MUMBAI: Have you heard of smallcases yet? These are portfolios of equities or exchange-traded funds with an underlying theme or strategy. If you are investing in smallcases, you get the direct ownership of the individual stocks bundled together in a portfolio. This is different from mutual funds, where you don’t have ownership rights in the stocks that form your mutual fund portfolio but you hold units of the portfolio. They might sound a lot like portfolio management services (PMS), but unlike PMS, they do not have a ticket size of ₹25 lakh.
HOW DOES IT WORK?
A brokerage account is mandatory to trade in smallcases. Smallcase Technologies has partnered with brokerages such as Zerodha, HDFC securities, Kotak Securities, Axisdirect, Edelweiss, 5paisa and Alice Blue. Since you will be investing in stocks directly, a trading account and a Demat account is required. When you invest in smallcase, money is debited from your trading account and stocks are credited to your Demat account. There is no lock-in period as you hold the stocks directly and they can be sold any time. “You can make changes to your portfolio anytime during market hours,” said Vasant Kamath, co-founder of smallcase Technologies. There are broadly four kinds of smallcase portfolios. “Asset allocation portfolios which are Etf-based portfolios consisting a mix of largecap equities, fixed income, and gold; smart beta portfolio which focus on large cap stocks; model-based that are based on established investment strategies and may have a bias towards mid- and small-cap stocks; and thematic/sectoral which may stocks,” said Kamath. All stocks listed on the NSE are included in the potential investable universe.

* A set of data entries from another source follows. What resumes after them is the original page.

Approximate values from a learned model for possibly hypothetical materials

ML-r²SCAN run on Tb5Tl3 [P63/mcm, no. 193], neutral V(Tl) center, at the Tl-rich extreme finished: E_f = 1.90 eV
ML-r²SCAN run on TiTa2Ge2(100) surface [P4/mbm, no. 127] finished: γ_surf = 2.05 J m⁻²
ML-r²SCAN run on crystalline WPt electrode on amorphous HfO2 (remark: a learned potential made the glass) finished: unrelaxed W_sep = 2.85 J m⁻²
ML-r²SCAN run on K2Li2TeSe(102) surface [P4mm, no. 99], from the bulk band edges finished: ionization energy = 4.18 eV
ML-r2SCAN+rVV10 run on KCuBr2(111) surface [Cmcm, no. 63] finished: γ_surf = 0.25 J m⁻²
ML-r²SCAN run on Sr2AgAl7 [P31m, no. 157] finished: compression modulus = 59 GPa
ML-HSE06 on a learned potential's paths run on pyrochlore Y2Zr2O7, vacancy-mediated oxygen self-diffusion, ion charge: -2, path: the easiest finished: barrier height for migration = 0.62 eV
ML-r2SCAN+U run on MnZnO3 [C2/c, no. 15], 300 K finished: κL (isotopically pure) = 10.7 W/m·K
ML-r²SCAN run on LaVO4(111) surface [Cmcm, no. 63], from the bulk band edges finished: ionization energy = 7.23 eV
ML-r²SCAN run on Nb2TaW2C3(112) surface [I4/mmm, no. 139] finished: workfunction = 3.93 eV
ML-r²SCAN run on Co3Mg8(113) surface [C2/m, no. 12] finished: workfunction = 3.77 eV
ML-HSE06 on a learned potential's paths run on LuSc3O6 [R3], O migration by the interstitial mechanism, path: the easiest finished: barrier height for migration = 1.18 eV
ML-r2SCAN+rVV10 run on Ga(010) on MoB(110) (α-MoB structure) (remark: this method failed a lab check) finished: work of separation (WoS) = 2.61 J m⁻²
ML-r²SCAN run on ZrZn2 on O-terminated diamond(001) finished: interfacial energy γ = -4.54 J m⁻²
ML-r2SCAN with HSE06's shift run on non-crystalline SiO2–TiO2–P2O5 (61 mol% SiO2, 32.1 mol% TiO2, 7 mol% P2O5) (remark: a learned potential made the glass; this method failed a lab check) finished: predicted Eg (Tauc) = 4.67 eV
ML-r2SCAN+rVV10 run on SrLa3SbSe4 [Pnma, no. 62] finished: electron effective mass m* = 0.48 mₑ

“Standard brokerage charges are applicable depending on the broker you pick. You pay this charge only when there is a transaction and only on the transaction amount, not the entire portfolio. In case of Zerodha, where the standard brokerage is zero, most smallcases have a onetime flat fee of only ₹100,” said Kamath. Standard taxes and charges associated with equity transactions will also be applicable. “However, no additional fees are required for re-investments, SIPS, to rebalance the portfolio and likewise,” said Kamath.
SHOULD YOU INVEST?
You need to have a long-term view towards investing if you want to put your money in smallcases. “Most smallcases are designed as longterm investment products and may not perform as expected in the short run. If investors don’t have a longterm horizon, they should consider alternatives,” said Kamath.
However, there may not be a minimum ticket prize since the concept of fractional shares does not exist in India.“this can sometimes lead to large minimum investment amounts in instances where stocks like Maruti Suzuki India Ltd or Eicher Motors Ltd [which trade at a high share price of ₹20,350 and₹6,650 respectively, as of May 8] are included in the smallcase,” said Kamath. “Smallcases as a concept is good only for well-informed investors. Equity penetration in our country is very low and common man still doesn’t participate in broad conservative products like mutual fund. In this scenario, smallcases as concept is way ahead of its time,” said Jayesh Faria, senior executive group vice president, Motilal Oswal Private Wealth Management.
“However, for readymade smallcases, prior market knowledge is not a pre-requisite as the rebalancing is done by Sebi-licensed research analysts,” said Kamath. Some amount of handholding may be required any way, but the platform itself does not employ financial advisors.